* _Instructions for the task_
Using the passage on violations of ordering conditions, give short answers to these questions, marked the same way.
(a) What do the first 3 conditions set?
(b) Which search tool, with its address, did the writer use to find the violations?
(c) What does comp(x, x) return in the cases said to violate irreflexivity?

* _Source passage_

....................

All these conditions make sense and algorithms actually use all those for optimization purposes. First 3 conditions set strict partial order, the 4th one is introducing equivalence relations on incomparable elements.

As you might imagine, we faced the violation of all conditions. In order to demonstrate those, I will post screenshots below where I found them through Github codesearch (https://cs.github.com). I promise I haven’t tried much to find bugs. The biggest emphasis is that violations do happen. After them we will discuss how they can be exploited

Violation of irreflexivity and asymmetry

This is a slideshow, look through it.

All of them violate irreflexivity, comp(x, x) returns true. You may say this might not be used in practice, however, we learned a tough lesson that even testing does not always help.

....................

* _Given information_
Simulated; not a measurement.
{"formula": "CuNbS3", "space_group": "Pnma", "property": "point defect", "of": {"defect": "P on S's site", "site": ["S", "4c", 0.277, 0.25, 0.3988]}, "method": {"name": "r²SCAN supercell at one k-point, searched from several starting structures in PBEsol, corrected for its size, and set against HSE06's band edges", "program": "VASP 6.6.1, with our DFT code for the band edges and the permittivity, and pydefect 0.10.1 for the correction", "known_error": "Twenty-four acceptors' levels were 0.26 eV from measured ones on average, and mostly too deep; formation energies were 0.5 eV off for Schottky and Frenkel pairs, nearly all in halides, and a like calculation of neutral oxygen vacancies was 0.8 eV off."}, "notes": ["Charges from +3 to −1 were calculated, in a supercell of 60 atoms whose images lie 9.5 Å apart. There, at one mean-value k-point, away from Γ, VASP relaxed 16 defect structures with PBEsol, and then, with r²SCAN, the best at each charge that the defect held. A relaxation stops, often at its first step in the second functional, once it is predicted to gain under 4 meV more in the first or 8 meV in the second, and that gain is counted. One that runs out of steps may have up to 50 meV left. The size correction (after Kumagai and Oba) uses a static permittivity of 9 to 55 by axis, from our DFT code's perturbation theory with r²SCAN. That functional gives this crystal a direct gap of only 0.54 eV, so the permittivity is a rough one, from a coarse k-mesh that avoids the points of high symmetry. Of three sites it is on the one that is lowest at a charge of −1, by 0.05 and 0.16 eV in PBEsol. Its other charges were started only there, and on another site its levels may differ.", "Only the nearest neighbours are listed, so longer bonds may be left out.", "The remaining notes are on the crystal's structure and ground state.", "r²SCAN puts Cu's and Ag's filled d levels too high, so such a compound's gap is typically 0.6 to 1.1 eV too narrow, and can close."], "caution": "Some of these results are doubtful; see the notes after them.", "structure": {"cell": {"a": 9.542, "b": 3.512, "c": 11.926}, "sites": [["Cu", "4c", 0.2287, 0.25, 0.2132], ["Nb", "4c", 0.3944, 0.25, 0.8657], ["S", "4c", 0.277, 0.25, 0.3988], ["S", "4c", 0.4182, 0.25, 0.0986], ["S", "4c", 0.4157, 0.25, 0.6748]], "relaxed_in": "r²SCAN", "starting_structure": "a calculated one from the Open Quantum Materials Database"}, "values": {"host_band_gap_eV": 1.01, "stable_charges": [0, -1], "transition_levels": [{"charges": "0/-1", "above_valence_band_eV": 0.04, "below_conduction_band_eV": 0.97, "kind": "shallow acceptor"}], "formation_energy_with_fermi_level_at_valence_band_top_eV": {"0": 2.56, "-1": 2.6}, "formation_energy_with_fermi_level_in_mid_gap_eV": 2.09, "growth_for_these_energies": {"favours_the_defect": "most", "chemical_potentials_from_elements_at_0_K_eV": {"P": -0.35, "S": -0.28}, "in_equilibrium_with": ["solid CuNb₄S₈ from our own calculations", "solid CuNb₂S₄ from our own calculations", "solid Cu₃PS₄ from the Materials Project"]}}, "ground_state": {"method": "r²SCAN", "program": "our DFT code", "energy_above_hull_meV_per_atom": 0, "magnetic_order": "none"}, "notes_on_the_results": {"notes": ["Aligned by the mean electrostatic potential, HSE06's valence-band top lies 0.43 eV below r²SCAN's, and its conduction-band bottom 0.09 eV above r²SCAN's, whose gap is 0.50 eV with the supercell's settings. Unless it is said below, a deep level stays put while those edges move, so its depth changes by that edge's shift.", "The level (0/−1) is shallow: no deeper state of its hole was found by a search that began in PBEsol, and a hydrogen-like model with a calculated band mass of 0.94 free-electron masses binds it by roughly 0.039 eV.", "At a charge of −1, it has 1 Cu at 2.30 Å and 2 Nb at 2.41 Å, where S had 1 Cu at 2.26 Å and 2 Nb at 2.43 Å.", "With the Fermi level at the valence-band top, the formation energy is 2.66 eV at a charge of +1. By these runs that charge is never stable, and in a larger cell the defect may not keep it."]}, "run_times": {"this_property": ["Our DFT code, r²SCAN single point (20 atoms, 24 k-points): 18 s on 4 vCPUs (Intel Xeon).", "Our DFT code, HSE06 single point with band energies (20 atoms, 48 k-points, bands at 3 k-points): 2.5 min on 32 vCPUs (Intel Xeon).", "Our DFT code, r²SCAN single point with band energies (20 atoms, 48 k-points, bands at 4 k-points): 21 s on 4 vCPUs (Intel Xeon).", "Our DFT code, r²SCAN DFPT permittivity and Born charges with their ground state (20 atoms, 24 k-points): 5.8 min on 16 vCPUs (Intel Xeon).", "Our DFT code, r²SCAN DFPT Γ-point phonons with their ground state (20 atoms, 24 k-points): 45 min on 16 vCPUs (Intel Xeon).", "pydefect, finite-size charge corrections, 17 runs: 2 to 3 s each on 4 vCPUs, summing to 38 s.", "Its runs, timed or not, include those on the perfect crystal, and any on an element, but not those behind its hull of competing phases."]}}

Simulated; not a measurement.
{"formula": "Ba3Ir4Ge16", "space_group": "I4/mmm", "property": "relaxed structure and formation energy", "method": {"name": "r²SCAN", "program": "dft", "known_error": "On alloys and other crystals with few anions or none in our tests, it missed measured formation enthalpies by 0.05 eV per atom and volumes by 1.5% on average. Its competing phases and elements may have used one too. Put on one zero, their energies agreed within 0.13 meV per atom in nine of ten, but about one magnetic run in fifty ended in another state."}, "notes": ["A learned potential took the relaxation's first steps, and DFT finished it. No distortion of lower symmetry was looked for, except any that an order of spins or orbitals brings, so the crystal may be unstable against one.", "The values with spin–orbit coupling rest on a further run, with no atom moved. All the others leave it out.", "The hull is built from a list of measured and predicted phases of these elements, in the same method. Most of those were relaxed by a learned potential and then loosely by DFT, which in a few left the potential's cell as it was.", "In our tests the cohesive energies of 22 transition metals missed by 0.4 eV per atom on average, and a compound carries its elements' errors in proportion.", "The states at the Fermi level are averaged over about 0.1 eV.", "A label such as Ba1 counts that element's sites, in the structure's order.", "The formation energy is relative to bcc Ba, fcc Ir and diamond Ge.", "Our list of phases has no other structure of this formula, so none was compared."], "structure": {"cell": {"a": 6.557, "c": 22.374}, "sites": [["Ba", "2a", 0, 0, 0], ["Ba", "4d", 0, 0.5, 0.25], ["Ir", "8g", 0, 0.5, 0.0893], ["Ge", "4e", 0, 0, 0.1967], ["Ge", "4e", 0, 0, 0.3082], ["Ge", "8j", 0.2264, 0.5, 0], ["Ge", "16m", 0.2433, 0.2433, 0.1302]], "relaxed_in": "r²SCAN", "before_relaxation": {"source": "a calculated one from the Materials Project", "space_group": "I4/mmm", "cell": {"a": 6.597, "c": 22.705}, "sites": [["Ba", "2a", 0, 0, 0], ["Ba", "4d", 0, 0.5, 0.25], ["Ir", "8g", 0, 0.5, 0.0894], ["Ge", "4e", 0, 0, 0.1944], ["Ge", "4e", 0, 0, 0.3076], ["Ge", "8j", 0.2239, 0.5, 0], ["Ge", "16m", 0.2456, 0.2456, 0.1301]]}}, "values": {"formation_energy_eV_per_atom": -0.386, "energy_above_hull_meV_per_atom": 15, "cohesive_energy_eV_per_atom": 4.59, "band_gap_eV": 0.0, "states_at_fermi_level_per_eV_per_atom": 0.48, "unenhanced_sommerfeld_coefficient_mJ_per_K2_per_mol_of_atoms": 1.13, "density_g_per_cm3": 8.09, "volume_Å3_per_atom": 20.91, "magnetic_order": "none", "formation_energy_with_spin_orbit_eV_per_atom": -0.382, "band_gap_with_spin_orbit_eV": 0.0, "states_at_fermi_level_with_spin_orbit_per_eV_per_atom": 0.44, "dimensions_of_bonding": 3, "is_polar": false, "nearest_neighbours_Å": {"Ge–Ge": 2.49, "Ir–Ge": 2.49, "Ba–Ge": 3.49}, "neighbours": {"Ba1": "16 Ge (8 at 3.60 and 8 at 3.68 Å) and 8 Ir at 3.84 Å [2 more Ge at 4.40 Å]", "Ba2": "16 Ge (4 at 3.49, 4 at 3.53 and 8 at 3.54 Å) and 2 Ir at 3.59 Å", "Ir": "6 Ge at 2.49 Å and 3 Ba (1 at 3.59 and 2 at 3.84 Å)", "Ge1": "5 Ge (1 at 2.49 and 4 at 2.70 Å) and 4 Ba at 3.49 Å", "Ge2": "5 Ge (1 at 2.49 and 4 at 2.75 Å) and 4 Ba at 3.53 Å", "Ge3": "2 Ir at 2.49 Å, 3 Ge (2 at 2.54 and 1 at 2.97 Å) and 2 Ba at 3.60 Å [5 more Ge at 3.37 to 3.59 Å]", "Ge4": "2 Ir at 2.49 Å, 2 Ge at 2.70 and 2.75 Å and 3 Ba (2 at 3.54 and 1 at 3.68 Å) [6 more Ge at 3.19 to 3.37 Å]"}, "shortest_distances_of_other_pairs_Å": {"Ir–Ir": 4.0}, "lowest_mixture_of_other_formulas": [{"formula": "BaIrGe3", "space_group": "I4mm", "share_of_atoms": 0.652, "formation_energy_eV_per_atom": -0.562, "structure_is_from": "the Materials Project"}, {"formula": "Ge", "share_of_atoms": 0.25}, {"formula": "Ir4Ge5", "space_group": "P-4c2", "share_of_atoms": 0.098, "formation_energy_eV_per_atom": -0.355, "structure_is_from": "the Materials Project"}], "energy_above_that_mixture_meV_per_atom": 15}, "measured": ["The measured electron–phonon coupling is 0.71, by McMillan's formula from the critical temperature, on a polycrystal (Bhattacharyya et al., arXiv:2406.18093, 2024).", "The measured superconducting critical temperature is 5.7 K, by magnetisation, on a polycrystal (Bhattacharyya et al., arXiv:2406.18093, 2024).", "Measured: band gap 0 eV (a metal, no gap)."], "notes_on_the_results": {"notes": ["The relaxed crystal is itself among the listed phases, one from the Materials Project, and the Materials Project or the COD lists a sample in its space group.", "No moments survive from a start with parallel spins."]}, "run_times": {"relaxation_and_ground_state": ["r²SCAN single point, 2 runs (23 atoms): 17 s (64 k-points, light settings) and 23 s (25 k-points, spin-polarised) on 4 vCPUs (AMD EPYC).", "r²SCAN single point, 2 runs (23 atoms): 12 s (64 k-points, spin-polarised, light settings) and 19 s (243 k-points) on 16 vCPUs (AMD EPYC).", "r²SCAN relaxation (23 atoms, 100 k-points, 5 steps): 21 s on 16 vCPUs (AMD EPYC).", "r²SCAN single point with band energies (23 atoms, 100 k-points, bands at 58 k-points): 25 s on 16 vCPUs (AMD EPYC).", "r²SCAN single point with density of states (23 atoms, 75 k-points, 600-point k-mesh for the density of states): 22 s on 16 vCPUs (AMD EPYC).", "r²SCAN+SOC single point with density of states (23 atoms, 75 k-points, 600-point k-mesh for the density of states): 85 s on 16 vCPUs (AMD EPYC).", "Together these used 52 vCPU-minutes."]}}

....................

* _Your solution_
(a) Strict partial order.
(b) Github codesearch (https://cs.github.com).
(c) true.